When I think about technology, I usually go straight to my parents' childhood and the changes they've seen in their lifetime. Then it dawned on me. ME! What about me? I should be included in the "changes seen" regarding technology.
As a child, we had a television that was in a piece of furniture like a dresser. My parents bought Magnavox TV's over the years. We had one TV, and it was in the living area in the 1960's, that opened into the kitchen. There was no remote control. The channels I remember were ABC, NBC and CBS. My favorite show was "Wild Kingdom", but I rarely got to see it because it came on during evening church service on Sundays.
Phone service back then was a "party line". Several households used the same line. I remember our phone having a certain ring, and when you answered your ring, you often could hear when someone else in another household picked up the phone to listen in on your conversation. You could hear the click when they hung their phone up. As soon as private lines became available, my parents had one.
I learned to type on a small blue-green typewriter when I was about 8 years old (ca 1966). I remember being happy when Wite-Out, a liquid corrector came out.
In high school typing class, etc., we learned to use carbon paper. I did my best to not make any mistakes because that meant typing the entire paper over.
My first fulltime job was at a retail store in San Angelo, Texas, in the office (about 1978). The office manager was excited about the new typewriter they were getting. It was an IBM Memory Typewriter. I worked on that typewriter. I remember learning to program the settings to fit into the blank spaces in the store's statements. When it was time to send out statements, I just typed in a name, account number, and the amount due, hit a button, and the typewriter filled the statement in. I was around 20 years old at the time.

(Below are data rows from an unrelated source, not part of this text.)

crystal  space group  system  method  remark  result
L12 Fe₃Ni(111) slab  Pm3̄m  8.0 Å thick film  optB86b-vdW  -  vacuum work function 5.2 eV
trigonal Cu1 Pt2 Si2 Sr1  P3̄m1  Ge_Si, 1 in every 8 substituted  r²SCAN+SOC  -  DOS within ~0.4 eV of EF 0.328 states/eV per atom
trigonal Co2 Mo3 Ni1 Si3(112̄0) slab  P3m1  5.7 Å thick film  PBEsol  -  vacuum work function 4.6 eV
alpha-Ga₂O₃(0001) slab  -  6.7 Å thick film  LDA  -  ionisation energy 7.5 eV
hexagonal Au1 Sc1 Sn1(101̄0) slab  P6₃mc  3.9 Å thick film  HSE06  -  DOS within ~0.2 eV of EF 0.539 states/eV per atom
CaYZn4  Immm  -  r2SCAN  -  a-axis lattice constant 4.426 Å; length of lattice vector b 7.276 Å; cell parameter along the c axis 7.659 Å; volumetric mass density 5.259 g/cc; average nearest-neighbor distance 2.732 Å; shortest interatomic distance d_min 2.556 Å
monoclinic Co1 Ni4 Si10  C2/m  Sb_Si (site 1 of 5), 1 in every 30 substituted  r²SCAN+SOC  doubtful: it includes the strain energy of another functional's geometry  substitution energy 2.2 eV
Ta₂GaC MAX phase  P6₃/mmc  Y_Ta, 1 in every 16 substituted  PBEsol  -  substitution energy 0.4 eV
Fe5CoPt4  Pmmm  (110) surface, 4.3 Å film  HSE06  -  vacuum work function 4.7 eV
CaPtSi  P213  -  r²SCAN+SOC  doubtful: it includes the strain energy of another functional's geometry  ΔHf -1.1 eV/atom
Fe4 Ni5 Pd4  -  thin (100)-oriented layer, roughly 9 angstroms thick, using the ordered phase's crystallographic axes, outermost iron atoms replaced by platinum  PBEsol  -  DOS within ~0.2 eV of EF 0.969 states/eV per atom; spin polarization near EF -47.77 %; highest spin magnetic moment among all atomic sites 3.126 μB
Mo1 Ni1 Ru1  -  thin (010)-oriented layer, roughly 8 angstroms thick, using the ordered phase's crystallographic axes, outermost nickel atoms replaced by iridium  PBEsol  -  average nearest-neighbor distance 2.556 Å; vertical distance between the top and bottom atoms 6.379 Å; shortest interatomic distance between a substituted site and the remainder of the film 2.552 Å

{"formula": "Sc4SeS3", "sg": "Cmmm", "case": "(010) surface", "xc": "r2SCAN+rVV10", "specific surface energy [J m-2]": 0.79}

orthorhombic InGaN2 (Pmc21) was studied in PET-OMat-S+D3(BJ) (machine-learned potential), where its volume per atom equals 13.5 Å3/atom.

tetragonal GeBiSbSe4 (I-4m2) was studied in PET-MAD-S 1.6 (machine-learned potential), where its volume per atom equals 27.2 Å3/atom.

We ran r²SCAN and HSE06 on tetragonal MnO2Se2Y2 [P-4m2, No. 115] and found that its strongest infrared line is 381 cm-1, its strongest infrared line's intensity is 2640 km/mol, its total infrared intensity is 4779 km/mol and its highest polar longitudinal frequency is 592 cm-1.
We ran r²SCAN+SOC on holes in trigonal N2SrZn2 [P-3m1, No. 164] (remark: The undoped crystal's own electrons and holes change the coefficient by 10 μV/K or more up to 10¹⁸ per cm³ at 900 K, and the second set's often at heavier doping and lower temperature too. Those values hang on the gap, and on giving electrons and holes the same relaxation time. r2SCAN usually makes a gap too narrow. HSE06 gives these bands a gap of 1.65 eV) and found that its highest power factor over relaxation time (with a coefficient of at least 100 microvolt per K, 300 K) is 10 ×10¹⁰ W/(m K² s).
We ran r²SCAN+rVV10 on orthorhombic ClErS [Pmmn, No. 59] and found that its rms displacement along one axis at 298 K (Er) is 0.101 Å, its rms displacement along one axis at 298 K (S) is 0.101 Å and its rms displacement along one axis at 298 K (Cl) is 0.137 Å.
When orthorhombic AlSe6Y3 [Cmc2_1, No. 36] is calculated with r²SCAN+rVV10 and r²SCAN, the strongest Raman line is 176 cm-1, the strongest Raman line percent of area is 11, the strongest Raman line efficiency is 250 ×10⁻⁹ per cm per sr, the total Raman efficiency is 2300 ×10⁻⁹ per cm per sr and the mean electronic permittivity is 6.64.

Q: What does DFT (r2SCAN) give for P_(Ge,Si) at the PtSi(110)/Si0.5Ge0.5(111) interface (areal density 1.25 × 10¹⁴ cm⁻²) (remark: the Fermi level reaches a band edge; a lone dopant may differ; an idealized interface; this method failed its lab check)?
A: The shift of the electron barrier (doped less clean) is -0.01 eV.

Task: estimate the hybrid DFT (HSE06) result for H as an interstitial at the interface of CoSi2(110) on Si(110) (1.59×10¹⁴ per cm²) (remark: an idealized interface; the same calculation in r2SCAN failed its lab check).
Answer: shift of the electron barrier (doped less clean) 0.11 eV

[r2SCAN] Zn3Pt4MgCa2 (#115): number of electrons in occupied 5d states per Pt atom = 9.4, occupied Pt 5d band centre relative to EF = -3.14 eV, number of electrons in occupied 3d states per Zn atom = 10, occupied Zn 3d band centre relative to EF = -7.25 eV
[r2SCAN] BaSrPd4In2 (P-6m2): C11 = 113 GPa, C12 = 56.8 GPa, C13 = 22.7 GPa, C33 = 61.0 GPa, C44 = 14.0 GPa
Simulation summary

AlNO<sub>4</sub> (P2<sub>1</sub>, monoclinic)
functional: PBEsol
remark: without LO-TO splitting
top zone-centre optical mode: 1065 cm⁻¹

Hf<sub>2</sub>SnSiO<sub>8</sub> (I-4m2, tetragonal), (100) biaxial strain, ε<sub>∥</sub> = +4.5%, ε<sub>⊥</sub> = 0
functional: PBEsol
remark: without LO-TO splitting
top zone-centre optical mode: 835 cm⁻¹

antifluorite Mg<sub>2</sub>Ge (Fm-3m, cubic)
functional: AM05
remark: without LO-TO splitting
top zone-centre optical mode: 268 cm⁻¹

HfVSn<sub>2</sub>S<sub>8</sub> (C2/m, monoclinic)
functional: MACE-MPA-0 (machine-learned potential)
remark: without LO-TO splitting
top zone-centre optical mode: 323 cm⁻¹

Ba<sub>2</sub>AlTaO<sub>6</sub> (Fm-3m, cubic)
functional: MACE-MPA-0 (machine-learned potential)
remark: without LO-TO splitting
top zone-centre optical mode: 742 cm⁻¹

GeSi2C2Sn (Imm2)
functional: MACE-MPA-0 (machine-learned potential)
remark: without LO-TO splitting
top zone-centre optical mode: 680 cm⁻¹

β-Si3N4 (P63/m), started as P63/m
functional: PBEsol
remark: without LO-TO splitting
top zone-centre optical mode: 1040 cm⁻¹
lab value: highest zone-centre phonon = 1047 cm⁻¹ (Raman)

TaNbSb<sub>2</sub> (Imm2, orthorhombic)
functional: SevenNet-0+D3(BJ) (machine-learned potential)
remark: doubtful: it relaxed to a cell whose proportions differ from the given one's by over 8%; without LO-TO splitting
top zone-centre optical mode: 220 cm⁻¹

DFT results

## LiRh3Zn4 [#139]
r²SCAN results
rigidity modulus: 69 GPa
E: 179 GPa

Calculated properties

- rutile SnO2 (space group P42/mnm), (100) surface, 4.8 Å film: PBE+D3(BJ) surface energy per unit area 1.37 J m⁻²
- NbVO5 (space group Cm), (010) surface, 3.7 Å film: DFT (r2SCAN) surface energy per unit area 0.58 J m⁻²
- Fe2SbAsS2 (space group Pc), (010) surface, 17.4 Å film: DFT (LDA) (remark: doubtful: it includes the strain energy of another functional's geometry) surface energy per unit area 1.37 J m⁻²
- Ti2Pd3 (space group Cmcm), (001) surface, 6.9 Å film: DFT (r2SCAN) (remark: doubtful: it includes the strain energy of another functional's geometry) surface energy per unit area 1.67 J m⁻²
- In3PAs2 (space group Imm2), (010) surface, 19.0 Å film: WC (remark: doubtful: it includes the strain energy of another functional's geometry) surface energy per unit area 0.51 J m⁻²
- WMo (space group Cmmm), (010) surface, 9.0 Å film: DFT-PBE surface energy per unit area 3.04 J m⁻²
- TiAu2 (space group I4/mmm), (100) surface, 6.8 Å film: DFT-PBEsol surface energy per unit area 2.03 J m⁻²
- rock-salt TiN (space group Fm-3m), (110) surface, 7.4 Å film: WC (remark: doubtful: it includes the strain energy of another functional's geometry) surface energy per unit area 3.02 J m⁻²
{"compound": "Rb2CuAuF8", "space_group": "Immm", "method": "HSE06", "theoretical energy band gap [eV]": 3.24}
{"compound": "Tl3CeSb2Te6", "space_group": "C2/m", "method": "r2SCAN+rVV10", "theoretical energy band gap [eV]": 0.57}
{"compound": "Mn3Rh2Se8", "space_group": "C2/m", "method": "HSE06", "theoretical energy band gap [eV]": 0.56}
{"compound": "BaCaAl2", "space_group": "Cmcm", "method": "r2SCAN", "theoretical energy band gap [eV]": 0.00}
{"compound": "Rb3U2NpSe6", "space_group": "C2/m", "method": "HSE06", "theoretical energy band gap [eV]": 1.18}
{"compound": "Ba3Sr2InAl5", "space_group": "P-6m2", "method": "r2SCAN", "theoretical energy band gap [eV]": 0.00}
{"compound": "CaPdO(AsO4)", "space_group": "P-1", "method": "HSE06", "theoretical energy band gap [eV]": 1.19}
{"compound": "TiSeO3F2", "space_group": "P21/c", "method": "HSE06", "theoretical energy band gap [eV]": 4.44}
{"compound": "NaBaPuCl6", "space_group": "P-31c", "method": "HSE06", "theoretical energy band gap [eV]": 3.72}
{"compound": "RbTcF5", "space_group": "C2/c", "method": "HSE06", "theoretical energy band gap [eV]": 3.43}
{"compound": "C8H18S2Te", "space_group": "C2/c", "method": "HSE06", "theoretical energy band gap [eV]": 3.67}
{"compound": "MnSn5Se6", "space_group": "C2/m", "method": "HSE06", "theoretical energy band gap [eV]": 0.40}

[HSE06 on r²SCAN geometries] low-density a-InGaZnO4 (ρ = 5.53 g/cm³), O atom (bonded to 1 In, 1 Ga and 2 Zn at 1.87 to 2.48 Å), non-defective cell, melt-quench realization 2 (remark: such values missed their lab check; a learned potential made the glass): quadrupole coupling C_Q of ¹⁷O = 3.43 MHz
[HSE06 hybrid DFT] beta-gallia, substitutional C on the O site (CO), O site type: 3 × Ga at mean 1.91 Å, spin polarization 0 μB at q = +4 and 1 μB at q = +3, metastable minimum used for q = +4 (remark: it has rearranged away from the named sites; one charge is never the lowest (negative U); an unsure charge correction): transition level above valence band (+4/+3) = 2.25 eV, transition level below conduction band (+4/+3) = 1.96 eV
[HSE06 ΔSCF on r²SCAN+rVV10 geometries] surface-hydroxylated m-HfO2(-111) (2.3 OH_t and 2.3 OH_br per nm²), C atom (in C2F3O2; bonded to 2 O and C) of reacted CF3COOH (split into C2F3O2 (on Hf) and H (on O)), at a coverage of 0.76/nm² (remark: its lab check passed, but had no case like this; other products may be lower; less sure, as electrons probably drifted into a level that the hole pulls down): core-level C 1s binding energy (from the vacuum level of the adsorbate-free surface, calibrated to one measured line) = 294.68 eV
[HSE06 hybrid DFT] elemental silicon (Si), Ni substitutional (NiSi), charge +1, spin 1/2, about C3v symmetry, nucleus: Si with 4 Si at 2.35 to 2.37 Å, 5.99 Å from the atom with the most spin, mean of 3 alike (remark: sensitive to the k-mesh; the isotropic part lacks core polarization): principal ²⁹Si hyperfine value (smallest in size) = -3.31 MHz, principal ²⁹Si hyperfine value (middle in size) = -3.65 MHz, principal ²⁹Si hyperfine value (largest in size) = -7.95 MHz
[r²SCAN+rVV10] amorphous SiO2 surface with Si-CH3 species at an areal density of 4.1 nm⁻², Cl atom (in Cl3Hf; bonded to Hf; one of 3 alike) of reacted HfCl4 (split into Cl3Hf (on O) and Cl (on Si)), at a coverage of 0.69/nm² (remark: one small patch, and a learned potential made the glass; other products may be lower): bond length Cl-Hf = 2.33 Å, height above the adsorbate-free surface's top heavy atom = 2.1 Å
[LAK + defect scattering theory] molybdenum (Mo) (space group Im-3m), Ir substitutional (IrMo): residual resistivity in the dilute limit = 4.88 μΩ cm per at.%
[RPBE//rev-vdW-DF2] surface step CCHCHCHC(C)CHC* + O* → CCHC(C)CHCHCC* + OH* on the (0001) face of ruthenium: activation barrier from the separately adsorbed reactants = 2.02 eV
[DD-RSH-CAM] arsenic(III) selenide (As2Se3) (space group C2/m), substitutional Ru on the As site (RuAs), 4i site, CN = 6 (Se), mean d = 2.68 Å (remark: this charge state isn't settled): distance from the Ru atom to its nearest neighbour, Se (charge +2) = 2.43 Å, displacement of the Ru atom from the lattice site (charge +2) = 0.11 Å, distance from the Ru atom to its nearest neighbour, Se (charge +1) = 2.48 Å, displacement of the Ru atom from the lattice site (charge +1) = 0.16 Å, distance from the Ru atom to its nearest neighbour, Se (charge 0) = 2.50 Å, displacement of the Ru atom from the lattice site (charge 0) = 0.19 Å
First-principles data

thermally activated (plasma-free) ALD of TaSi$_{2}$ on TaSi$_{2}$(10$\bar{1}$2) with Si termination, exposures in the order TaI$_{5}$, SiH$_{4}$, H$_{2}$, doses: 10 Pa for 2 s then 100 Pa for 10 s then 100 Pa for 10 s, with 5 s purges / a mean-field microkinetic model on r2SCAN+rVV10//rev-vdW-DF2 (worse than guessing on published processes) (remark: this model missed its lab check; growth from the precursor alone may be false; some by-products' volatility is assumed; saturation is unsure, as dense layers rebuild the surface; no growth of TaSi2; that may be false, as this functional puts deposition too far uphill; the outcome rests on a by-product's vapour pressure, which is very unsure) / net Si growth per cycle at 200 °C: 0.00 atoms/nm² / net Ta growth per cycle at 200 °C: 0.00 atoms/nm²
thermally activated (plasma-free) ALD of WSi$_{2}$ on tetragonal WSi$_{2}$(112) with Si termination, half-cycles in the order WF$_{6}$, Si$_{3}$H$_{8}$, doses: 10 Pa for 2 s then 100 Pa for 10 s, with 5 s purges / a mean-field microkinetic model on rev-vdW-DF2 (worse than guessing on published processes) (remark: this model missed its lab check; some by-products' volatility is assumed; saturation is unsure, as dense layers rebuild the surface; no growth of WSi2; that may be false, as this functional puts deposition too far uphill) / net Si growth per cycle at 100 °C: 0.00 atoms/nm² / net W growth per cycle at 100 °C: 0.00 atoms/nm² / net Si growth per cycle at 200 °C: 0.00 atoms/nm² / net W growth per cycle at 200 °C: 0.10 atoms/nm²
thermal ALD of TiSi$_{2}$ on silicon-terminated TiSi$_{2}$(111) (C54 structure) with TiCl$_{4}$ as the precursor followed by SiH$_{4}$ as the co-reactant, doses: 10 Pa for 2 s then 100 Pa for 10 s, with 5 s purges / a mean-field microkinetic model on r2SCAN+rVV10//rev-vdW-DF2 (worse than guessing on published processes) (remark: this model missed its lab check; some by-products' volatility is assumed; saturation is unsure, as dense layers rebuild the surface; self-limited growth) / net Si growth per cycle at 300 °C: 0.80 atoms/nm² / net Ti growth per cycle at 300 °C: 0.40 atoms/nm² / net Si growth per cycle at 400 °C: 3.6 atoms/nm² / net Ti growth per cycle at 400 °C: 1.8 atoms/nm²
thermal ALD of TiSi on Si-terminated TiSi(210) (axes b < c < a) from TiCl4, then SiH3N(CH3)2, doses: 10 Pa for 2 s then 100 Pa for 10 s, with 5 s purges / a mean-field microkinetic model on optB88-vdW//rev-vdW-DF2 (worse than guessing on published processes) (remark: this model missed its lab check; saturation is unsure, as dense layers rebuild the surface; no growth of TiSi; that may be false, as this functional puts deposition too far uphill) / net Si growth per cycle at 100 °C: 0.00 atoms/nm² / net Ti growth per cycle at 100 °C: 0.00 atoms/nm² / net Si growth per cycle at 200 °C: 0.00 atoms/nm² / net Ti growth per cycle at 200 °C: 0.00 atoms/nm²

Calculated properties

We ran r²SCAN on tetragonal GdRhIn₅ [P4/mmm] and found that its bulk modulus B0 is 78 GPa.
Computed values

Crystal; Symmetry; Case; Method; Remark; Result; experiment
(010) monoclinic In₃Pd₇ surface; C2/m; 8.2 Å film; r2SCAN+SOC; -; electronic density of states near the Fermi level (within about 0.2 eV) 0.394 states/eV per atom; -
monoclinic S₂Se₂TaW; Cm; two-dimensional structure, 1 layer; optB88-vdW; -; electronic density of states near the Fermi level (within about 0.2 eV) 0.488 states/eV per atom; -
trigonal AlGa₆InN₈; P3m1; neutral N-site vacancy (VN) (site 7 of 8), 48-atom cell; r2SCAN; doubtful: the moment doesn't fit the electron count, so bands are partly filled on this k-mesh; "total spin magnetic moment of the cell 0.520 μ_B; maximum local spin moment 0.034 μ_B"; -
monoclinic Cd₂MgO₇Zn₄; Cm; neutral O self-interstitial (Oᵢ), 42-atom cell, from the pure elements; MACE-MPA-0 (machine-learned potential); doubtful; energy of formation 0.91 eV; -
(001) monoclinic F₈Ni₂Pt surface; C2/m; 8.3 Å film; r2SCAN; not the ground state; E_vac − E_CBM 5.56 eV; -
(001) monoclinic O₄SbSc surface; P2₁/c; 7.9 Å film; SCAN+rVV10; -; ionization potential (IP) 7.07 eV; -
NbNi2; Fd-3m; Hf substituting for Nb, 1 in 8; r2SCAN; -; "electronic density of states near the Fermi level (within about 0.4 eV) 0.966 states/eV per atom; electron spin polarization in an energy window around EF 6.82 %; maximum local spin moment 0.604 μ_B"; -
LiI; Fm-3m; (110) surface, 8.4 Å film; r2SCAN+rVV10; -; ionization potential (IP) 6.17 eV; LiI (Fm-3m): ionisation energy 7.3 eV (photoemission threshold)
La3Ni8Sn; Cm; neutral Ni vacancy (site 1 of 4), 36-atom cell; r2SCAN; -; electronic density of states near the Fermi level (within about 0.4 eV) 0.684 states/eV per atom; -
NiAs-type aluminum phosphide; P6₃/mmc; substitutional Rh on the Al site (RhAl), 1 in 24; r2SCAN-L; -; electronic density of states near the Fermi level (within about 0.4 eV) 0.149 states/eV per atom; -
B2 VRu; Pm-3m; Fe substituting for V, 25% Fe; HSE06; -; "electronic density of states near the Fermi level (within about 0.4 eV) 0.392 states/eV per atom; electron spin polarization in an energy window around EF 59.08 %; total spin magnetic moment of the cell 6.857 μ_B; maximum local spin moment 3.746 μ_B"; -
hexagonal InNi₃; P6₃/mmc; substitutional vanadium on the Ni site, 1 in 18; MACE-MPA-0 (machine-learned potential); -; ΔE_sub -0.01 eV; -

compound & symmetry & theory & bulk modulus [GPa] \\
\hline
Hf3Ni3Sb4 & I-43d & r2SCAN+rVV10 & 139 \\
Ga4GeTe3 & Pm-3m & r2SCAN+rVV10 & 59 \\
palmierite-type Ba3Nb2O8 & - & DFT-r2SCAN & 74 \\
Pb7TeBr12 & R-3 & r2SCAN+rVV10 & 11 \\
La2InSb4 & P-4m2 & r2SCAN+rVV10 & 56 \\
Cu2CdSiS4 & Pmn21 & DFT-r2SCAN & 80 \\
CuIn3As2Se2 & P-4m2 & r2SCAN+rVV10 & 62 \\
Ti5NbC3 & C2/m & DFT-r2SCAN & 147 \\
Y4AgZn3 & R-3m & r2SCAN+rVV10 & 69 \\
MnIrCl6 & Fm-3m & DFT-r2SCAN & 45 \\
L10 NiPt & P4/mmm & DFT-r2SCAN & 234 \\
Na2Ti6O13 & C2/m & DFT-r2SCAN & 129 \\
HfBi & Cmcm & DFT-r2SCAN & 94 \\
Ta2C & P-31m & DFT-r2SCAN & 283 \\
Ti6GaSb & Amm2 & DFT-r2SCAN & 121 \\
Pb2OSe & P21/m & DFT-r2SCAN & 23 \\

The first cell phone I ever owned was around 1980 or so. It was in a huge bag and it was heavy. To think that that heavy phone has evolved into a small phone that can fit in the pocket of jeans or a purse and you can now access the internet like on a computer is pretty awesome.
With regard to cell phones and how things have changed, I spent many hours on the weekends riding my horse out in a rural area of "The Big Country" area of Texas. My friends and I would meet up and ride miles in a day. No cell phones. No way to contact our families if we needed them other than riding (or running) through miles of cotton fields to the nearest house we could find.
I didn't work on computers until the 1980s in a bank, and though they took up a good part of a desktop, they were nothing compared to the size they were in the early days.
Lastly, I think of vehicles. Whether I was driving a standard or automatic transmission vehicle after I got my driver's license at age 15, I was just happy that we had an air conditioner and a radio. We always had a map, too, and it would be years later when most of all of us would be using a GPS system to help us find our way.
Technology has changed just in my lifetime and as I look back on the "old days", I do miss them at times, but I sure like the advances that have been made in technology.
- Revis
This content was crafted for Amy Johnson Crow's 52 Ancestors in 52 Weeks challenge, focusing on the theme "Technology" this week.